Paint So Good: John Mellencamp Shows His Artful Side With New Portrait Exhibit At Soho Gallery

AMNY - By Gabriele Holtermann

The exhibit, which opened on Nov. 7 at the gallery located at 428 West Broadway, showcases a collection of 13 pieces by Mellencamp, who began painting portraits seriously in the 1980s. His work is influenced by German expressionist painters Otto Dix and Max Beckmann.

Avalon Ashley Bellos, gallery director at DTR Modern, said the gallery was excited and honored to host Mellencamp’s “artistic adventure.” Bellos shared that gallery owner Ted Vassilev was instrumental in bringing Mellencamp’s art to DTR Moderne, and the exhibit was highly anticipated. 

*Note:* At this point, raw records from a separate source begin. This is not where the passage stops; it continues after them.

Te -8.549 -7.398 -5.656
Te -15.031 -3.635 -5.673
Te -10.71 -3.647 -5.674
Te -12.882 0.092 -5.668
Te -8.577 0.09 -5.654
Te -4.257 -7.366 -5.649
Te -6.399 -3.657 -5.632
Sn -19.393 -3.73 -5.497
Ge -17.466 -2.538 -3.834
Ge -4.194 -2.506 -3.842
Ge -15.292 1.173 -3.834
Ge -6.581 1.385 -3.812
Ge -15.104 -6.164 -3.67
Ge -10.944 -6.239 -3.744
Ge -13.079 -2.503 -3.719
Ge -8.711 -2.456 -3.667
Ge -6.575 -6.152 -3.633
Ge -10.873 1.23 -3.647
Te -15.052 -1.187 -2.25
Te -17.226 2.568 -2.255
Te -12.885 -4.902 -2.224
Te -8.657 -4.881 -2.206
Te -10.755 -1.207 -2.213
Te -6.409 -1.186 -2.234
Te -2.07 -1.153 -2.243
Te -12.882 2.568 -2.217
Sn -6.521 -3.659 -0.137
Sn -13.018 -0.03 -0.074
Sn -8.635 -0.041 -0.091
Sn -4.373 0.03 -0.072
Sn -12.863 -7.327 0.048
Sn -15.097 -3.687 -0.008
Te -15.046 1.348 1.649
Te -10.723 1.308 1.648
Te -12.84 -2.47 1.705
Te -8.593 -2.452 1.672
Ge -10.889 -1.25 3.588

One Ge vacancy (Ge11Sn12Te24, charge -2), relaxed in r2SCAN+rVV10:
47
Lattice="-8.6272 2.4905 -7.3329 -2.1568 -8.7166 -7.3329 -10.784 1.2452 7.3329" pbc="T T T"
Ge -10.877 -3.787 -11.028
Te -10.72 -6.2 -9.559
Te -6.435 -6.213 -9.53
Te -12.869 -2.457 -9.544
Te -8.591 -2.486 -9.54
Sn -17.324 -5.034 -7.367
Sn -12.99 -5.026 -7.339
Sn -8.661 -5 -7.268
Sn -10.798 -1.28 -7.299
Te -15.037 -3.713 -5.652
Te -8.584 -7.46 -5.607
Te -4.243 -7.419 -5.646
Te -19.346 -3.71 -5.641
Te -10.746 -3.705 -5.605
Te -6.416 -3.714 -5.6
Te -12.867 0.028 -5.619
Te -8.53 0.029 -5.645
Ge -6.54 -6.204 -3.689
Ge -8.645 -2.561 -3.686
Ge -4.43 -2.556 -3.698
Ge -17.33 -2.533 -3.652
Ge -10.896 1.18 -3.709
Ge -6.565 1.189 -3.697
Ge -15.125 -6.224 -3.624
Ge -13.015 -2.592 -3.643
Ge -15.229 1.227 -3.643
Te -12.896 -4.986 -2.173
Te -8.549 -4.947 -2.206
Te -15.075 -1.241 -2.209
Te -10.728 -1.237 -2.22
Te -6.404 -1.217 -2.212
Te -2.081 -1.207 -2.245
Te -17.223 2.505 -2.177
Te -12.896 2.522 -2.222
Sn -15.056 -3.763 -0.129
Sn -6.553 -3.786 -0.096
Sn -17.25 0.041 -0.126
Sn -10.867 -3.773 -0.036
Sn -12.915 0.011 0.039
Sn -8.694 -0.02 -0.008
Sn -4.353 0.006 0.027
Te -12.867 -2.469 1.707
Te -8.574 -2.464 1.679
Te -15.035 1.278 1.701
Te -10.712 1.283 1.709
Ge -10.799 -1.277 3.701
Sn -10.809 1.234 7.283

One Sn vacancy (Ge12Sn11Te24, charge -2), relaxed in r2SCAN+rVV10:
47
Lattice="-8.6272 2.4905 -7.3329 -2.1568 -8.7166 -7.3329 -10.784 1.2452 7.3329" pbc="T T T"
Ge -10.887 -3.787 -11.021
Te -6.428 -6.215 -9.568
Te -8.592 -2.473 -9.571
Te -10.725 -6.199 -9.54
Te -12.853 -2.449 -9.532
Sn -17.333 -4.952 -7.383
Sn -4.338 -5.067 -7.313
Sn -12.992 -4.999 -7.348
Sn -8.656 -4.998 -7.298
Sn -10.761 -1.22 -7.288
Sn -6.558 -1.222 -7.311
Te -8.559 -7.455 -5.604
Te -4.209 -7.489 -5.591
Te -19.382 -3.733 -5.634
Te -15.04 -3.698 -5.634
Te -10.725 -3.702 -5.616
Te -6.419 -3.708 -5.618
Te -12.862 0.04 -5.624
Te -8.574 0.08 -5.592
Ge -6.392 -6.294 -3.82
Ge -17.447 -2.603 -3.813
Ge -8.637 -2.389 -3.813
Ge -15.209 -6.297 -3.683
Ge -10.838 1.224 -3.705
Ge -6.567 1.188 -3.684
Ge -10.839 -6.258 -3.613
Ge -13.01 -2.58 -3.611
Ge -4.281 -2.472 -3.621
Ge -15.209 1.241 -3.606
Te -12.915 -5.009 -2.182
Te -8.575 -4.965 -2.211
Te -15.038 -1.229 -2.191
Te -10.708 -1.226 -2.218
Te -6.382 -1.206 -2.201
Te -2.083 -1.204 -2.188
Te -17.268 2.522 -2.176
Te -12.888 2.533 -2.22
Sn -12.998 -0.033 -0.051
Sn -10.795 -3.819 -0.046
Sn -6.542 -3.778 -0.037
Sn -8.674 -0.037 -0.022
Sn -4.278 0.009 0.052
Te -12.871 -2.472 1.686
Te -8.563 -2.471 1.698
Te -15.035 1.281 1.687
Te -10.713 1.278 1.692
Ge -10.909 -1.3 3.646

One interstitial Te atom (Ge12Sn12Te25, charge -2), relaxed in r2SCAN+rVV10:
49
Lattice="-8.6272 2.4905 -7.3329 -2.1568 -8.7166 -7.3329 -10.784 1.2452 7.3329" pbc="T T T"
Ge -10.514 -3.731 -11.217
Te -10.551 -6.102 -9.765
Te -6.341 -6.043 -9.722
Te -8.431 -2.464 -9.718
Te -12.366 -2.78 -9.579
Sn -12.795 -5.135 -7.488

“We’ve already sold one or two of the work prior to the show, just showing how beautiful his works are, and we’re excited to show that,” Bellos said. “Some of these works are archived from his early days of creating, and then some of them are quite recent.” 

Vassilev said Mellencamp’s portraits were nothing short of “incredible.” 

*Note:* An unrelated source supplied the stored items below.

Lattice="8.668 -5.0045 0 0 10.0089 0 0 0 32.944" pbc="T T T"
Sc 5.779 -3.33 1.223
Al 1.447 -0.834 1.235
Al 4.333 -0.836 1.235
Al 7.224 -0.836 1.235
Al 0.001 1.67 1.235
Sc 2.884 1.665 1.223
Al 5.779 1.663 1.241
Al 1.442 4.171 1.235
Al 4.329 4.173 1.241
Al 7.228 4.173 1.241
Sc 0.005 6.67 1.223
Al 2.888 6.674 1.235
Al 7.219 -2.516 3.609
Sc 0.027 0.016 3.599
Al 2.9 0.01 3.609
Sc 5.779 -0.031 3.599
Al 8.658 0.01 3.609
Al 1.459 2.506 3.609
Al 4.316 2.492 3.565
Al 7.241 2.492 3.565
Sc 2.862 5.02 3.599
Al 5.779 5.025 3.565
Al 1.43 7.51 3.609
Al 4.338 7.493 3.609
Pd 5.779 3.336 5.488
Sc 2.889 -1.668 5.979
Al 5.779 -1.659 5.955
Al 1.437 0.83 5.955
Al 4.363 0.906 5.959
Al 7.195 0.906 5.959
Sc 0 3.336 5.979
Al 2.966 3.325 5.959
Al 8.591 3.325 5.959
Al 1.452 5.834 5.955
Al 4.382 5.778 5.959
Al 7.175 5.778 5.959
Al 8.632 -3.444 8.281
Sc 5.779 -3.278 8.319
Al 4.41 -0.749 8.281
Al 7.148 -0.749 8.281
Sc 2.839 1.639 8.319
Al 5.779 1.691 8.25
Al 1.556 4.193 8.281
Al 4.354 4.159 8.25
Al 7.203 4.159 8.25
Sc 0.051 6.643 8.319
Al 2.925 6.565 8.281
Al 1.333 9.198 8.281
Sc 2.889 -1.668 10.598
Al 4.333 0.839 10.647
Al 7.225 0.839 10.647
Sc 0 3.336 10.598
Al 2.893 3.333 10.647
Sc 5.779 3.336 10.622
Al 8.664 3.333 10.647
Al 4.339 5.837 10.647
Al 7.218 5.837 10.647
Al 5.779 -1.649 10.653
Al 1.428 0.825 10.653
Al 1.461 5.829 10.653
Al 4.336 -2.503 12.989
Al 7.222 -2.503 12.989
Al 2.889 0.002 12.989
Sc 5.779 0.004 12.994
Al 1.446 2.501 12.989
Al 4.332 2.501 13.001
Al 7.225 2.501 13.001
Al 0 5.006 12.989
Sc 2.893 5.002 12.994
Al 5.779 5.007 13.001
Sc 8.664 5.002 12.994
Al 1.443 7.505 12.989
Sc 5.779 -3.335 15.359
Al 1.443 -0.834 15.353
Al 4.335 -0.833 15.353
Al 7.222 -0.833 15.353
Al 0 1.667 15.353
Sc 2.889 1.668 15.359
Al 5.779 1.669 15.356
Al 1.446 4.171 15.353
Al 4.335 4.17 15.356
Al 7.223 4.17 15.356
Sc 0.001 6.672 15.359
Al 2.89 6.671 15.353
Al 7.224 -4.171 17.715
Sc 2.889 -1.668 17.709
Al 5.779 -1.668 17.715
Al 1.445 0.834 17.715
Al 4.335 0.834 17.715
Al 7.222 0.834 17.715
Sc 0 3.336 17.709
Al 2.89 3.337 17.715
Sc 5.779 3.336 17.712
Al 1.444 5.839 17.715
Al 4.334 5.838 17.715
Al -0.001 8.342 17.715
Al 4.333 -2.502 20.072
Al 7.224 -2.502 20.072
Sc 0.001 0.001 20.081
Al 2.889 -0.001 20.072
Sc 5.779 -0.001 20.081
Al 1.444 2.503 20.072
Al 4.336 2.503 20.073
Al 7.222 2.503 20.073
Al 0 5.003 20.072
Sc 2.888 5.005 20.081
Al 5.779 5.003 20.073
Al 1.446 7.507 20.072
Sc 5.779 -3.337 22.44
Al 1.446 -0.835 22.423
Al 4.332 -0.835 22.423
Al 7.225 -0.835 22.423
Al 0 1.67 22.423
Sc 2.889 1.668 22.44
Al 5.779 1.67 22.423
Al 1.443 4.169 22.423
Al 4.335 4.17 22.423
Al 7.222 4.17 22.423
Sc 0 6.673 22.44
Al 2.89 6.675 22.423
Al 7.297 -4.214 24.765
Sc 2.889 -1.668 24.765
Al 5.779 -1.582 24.765
Al 1.37 0.791 24.765
Al 4.409 0.792 24.765
Al 7.149 0.792 24.765
Sc 0 3.336 24.765
Sc 5.779 3.336 24.765
Al 2.89 3.422 24.765
Al 1.519 5.796 24.765
Al 4.26 5.795 24.765
Al -0.001 8.427 24.765
Sc 5.779 -3.336 27.089
Al 1.446 -0.835 27.108
Al 4.333 -0.834 27.108
Al 7.225 -0.834 27.108
Al 0 1.669 27.108
Sc 2.889 1.668 27.089
Al 5.779 1.671 27.108
Al 1.444 4.17 27.108
Al 4.337 4.169 27.108
Al 7.221 4.169 27.108
Sc 0 6.673 27.089
Al 2.89 6.674 27.108
Sc 0 0 29.449
Sc 5.779 0 29.449
Sc 2.889 5.004 29.449
Al 4.333 -2.501 29.457
Al 7.224 -2.501 29.457
Al 2.889 -0.001 29.457
Al 1.443 2.503 29.457
Al 4.335 2.503 29.459
Al 7.223 2.503 29.459
Al 0 5.003 29.457
Al 5.779 5.004 29.459
Al 1.446 7.507 29.457
Al 7.224 -4.17 31.815
Sc 2.889 -1.668 31.82
Al 5.779 -1.666 31.815
Al 1.443 0.833 31.815
Al 4.334 0.834 31.815
Al 7.223 0.834 31.815
Sc 0 3.336 31.82
Al 2.889 3.337 31.815
Sc 5.779 3.336 31.834
Al 1.446 5.838 31.815
Al 4.334 5.838 31.815
Al 0 8.341 31.815

A periodic cell with the fault and a point defect at one site (126 Al, 1 Pd and 41 Sc atoms), relaxed in r2SCAN:
168
Lattice="8.668 -5.0045 0 0 10.0089 0 0 0 32.944" pbc="T T T"
Sc 5.745 -3.317 1.215
Al 7.223 -0.853 1.233
Al 4.318 -0.824 1.233
Sc 2.923 1.688 1.215
Al 5.795 1.677 1.233
Al 1.445 4.152 1.233
Al 4.35 4.18 1.233
Sc 0 6.633 1.215
Al 2.873 6.681 1.233
Al 1.398 -0.807 1.273
Al 0 1.615 1.273
Al 7.27 4.197 1.273
Al 7.258 -2.568 3.577
Al 4.331 -2.501 3.586
Al 2.815 0.003 3.577
Sc 5.779 0 3.594
Al 1.41 2.436 3.577
Al 4.337 2.504 3.586
Al 7.263 2.565 3.577
Al 0 5.001 3.586
Sc 2.889 5.004 3.594
Al 5.853 5.008 3.577
Al 1.405 7.569 3.577
Pd 0 0 4.14
Al 5.786 -1.676 5.933
Al 4.323 0.832 5.933
Al 7.227 0.845 5.933
Al 2.882 3.328 5.933
Al 1.441 5.849 5.933
Al 4.345 5.836 5.933
Al 7.19 -4.151 5.983
Sc 2.914 -1.682 5.965
Al 1.478 0.853 5.983
Sc 5.754 3.322 5.965
Sc 0 3.365 5.965
Al 0 8.302 5.983
Sc 5.772 -3.333 8.301
Al 1.37 -0.791 8.289
Al 4.411 -0.79 8.289
Al 7.147 -0.789 8.289
Al 0 1.582 8.289
Al 5.778 1.579 8.289
Sc 2.896 1.672 8.301
Al 1.521 4.215 8.289
Al 4.257 4.214 8.289
Al 7.298 4.214 8.289
Al 2.89 6.584 8.289
Sc 0 6.665 8.301
Al 7.219 -4.168 10.64
Sc 2.887 -1.667 10.614
Al 5.778 -1.668 10.638
Al 1.449 0.837 10.64
Al 4.335 0.835 10.638
Al 7.224 0.833 10.638
Sc 0 3.334 10.614
Al 2.89 3.336 10.638
Sc 5.781 3.337 10.614
Al 1.444 5.838 10.638
Al 4.333 5.839 10.638
Al 0 8.336 10.64
Al 4.334 -2.502 12.986
Al 7.223 -2.503 12.987
Sc 0 0 12.981
Al 2.889 0.001 12.987
Sc 5.779 0 12.979
Al 1.445 2.502 12.987
Al 4.334 2.502 12.986
Al 7.224 2.502 12.987
Al 0 5.004 12.986
Sc 2.889 5.004 12.979
Al 5.779 5.005 12.987
Al 1.444 7.506 12.987
Sc 5.778 -3.336 15.348
Al 1.444 -0.833 15.345
Al 4.335 -0.833 15.345
Al 7.222 -0.833 15.345
Al 0 1.667 15.345
Sc 2.89 1.669 15.348
Al 5.779 1.667 15.345
Al 1.446 4.171 15.345
Al 4.333 4.171 15.345
Al 7.224 4.171 15.345
Sc 0 6.672 15.348
Al 2.889 6.671 15.345
Al 7.224 -4.171 17.705
Sc 2.89 -1.668 17.701
Al 5.779 -1.667 17.705
Al 1.444 0.834 17.705
Al 4.335 0.833 17.705
Al 7.222 0.834 17.705
Sc 0 3.337 17.701
Al 2.889 3.338 17.705
Sc 5.778 3.336 17.701
Al 1.446 5.838 17.705
Al 4.333 5.838 17.705
Al 0 8.342 17.705
Al 4.333 -2.502 20.063
Al 7.225 -2.502 20.063
Sc 0 0 20.071
Al 2.889 -0.001 20.063
Sc 5.779 0 20.071
Al 1.443 2.503 20.063
Al 4.335 2.503 20.063
Al 7.222 2.503 20.063
Al 0 5.003 20.063
Sc 2.889 5.004 20.071
Al 5.779 5.003 20.063
Al 1.446 7.507 20.063
Sc 5.778 -3.336 22.432
Al 1.447 -0.835 22.412
Al 4.333 -0.835 22.414
Al 7.225 -0.835 22.414
Al 0 1.671 22.412
Sc 2.89 1.668 22.432
Al 5.779 1.67 22.414
Al 1.443 4.17 22.414
Al 4.335 4.17 22.414
Al 7.221 4.169 22.412
Sc 0 6.672 22.432
Al 2.889 6.674 22.414
Al 7.298 -4.213 24.757
Sc 2.888 -1.667 24.756
Al 5.778 -1.582 24.758
Al 1.37 0.791 24.757
Al 4.409 0.791 24.758
Al 7.149 0.791 24.758
Sc 0 3.335 24.756
Sc 5.78 3.337 24.756
Al 2.89 3.422 24.758
Al 1.519 5.795 24.758
Al 4.259 5.796 24.758
Al 0 8.427 24.757
Sc 5.778 -3.336 27.079
Al 1.445 -0.834 27.104
Al 4.333 -0.835 27.099
Al 7.224 -0.835 27.099
Al 0 1.669 27.104
Sc 2.89 1.668 27.079
Al 5.779 1.67 27.099
Al 1.444 4.17 27.099
Al 4.335 4.17 27.099
Al 7.223 4.17 27.104
Sc 0 6.672 27.079
Al 2.889 6.674 27.099
Al 4.333 -2.501 29.446
Sc 5.779 0 29.443
Al 4.335 2.503 29.446
Al 0 5.003 29.446
Sc 2.889 5.004 29.443
Al 7.223 -2.502 29.45
Sc 0 0 29.462
Al 2.89 0 29.45
Al 1.445 2.503 29.45
Al 7.223 2.501 29.45
Al 5.778 5.005 29.45
Al 1.445 7.506 29.45
Al 7.218 -4.167 31.821
Sc 2.892 -1.669 31.807
Al 5.78 -1.665 31.81
Al 1.45 0.837 31.821
Al 4.336 0.831 31.81
Al 7.22 0.834 31.81
Sc 0 3.339 31.807
Al 2.888 3.339 31.81
Sc 5.776 3.335 31.807
Al 1.448 5.839 31.81
Al 4.332 5.836 31.81
Al 0 8.334 31.821

A periodic cell with the fault and a point defect at one site (126 Al, 1 Pd and 41 Sc atoms), relaxed in r2SCAN:
168
Lattice="8.668 -5.0045 0 0 10.0089 0 0 0 32.944" pbc="T T T"
Sc 5.779 -3.336 1.225
Al 1.486 -0.773 1.22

“When I first went to see him in his studio in Indiana, we started talking about how we can make things happen,” Vassilev said. “And it took us 12 years, but I’m very happy with the final outcome.” 

Ted Vassilev and Jane Hanson attend the opening of the John Mellencamp exhibit at DTR Modern in New York, New York, on Nov. 7, 2023. 

The selections of portraits on display are strongly influenced by German expressionism. Vassilev said he admires Mellencamp’s art because of the roughness one typically finds in street art.

“In a way, it’s very postmodern in the sense that you can read into the portrait, and you can see that this is almost like a novel,” Vassilev said. “You look in the portrait, and you can see who the person is, and you start reading into the person’s life. What happened before, where the person is right now, and where they’re going to. It’s almost like you are reading a novel. And that’s is a narrative.” 

Art critic and curator Eleanor Heartney was impressed with Mellencamp’s portraits, describing his art as expressive and deeply felt.

“I tend to see these things through the lens of art history,” Heartney said. “I see sort of German expressionism. I see Max Beckmann, but also with all the text, I see Basquiat. I see a lot of interesting art historical connotations here. I also see a little bit of Alice Neil. [Mellencamp’s] work comes out of this very kind of emotional side of art history, I would say. It’s not conceptual. It’s deeply felt.”

Heartney said seeing a musician venture into a different art genre didn’t surprise her. 

“Obviously, there was still something there from their childhood, from their early training, that they felt they needed to express in this other medium,” Heartney said. “And it’s very different, you know, visual and music are very, very different. But I think maybe the emotional core is the same.”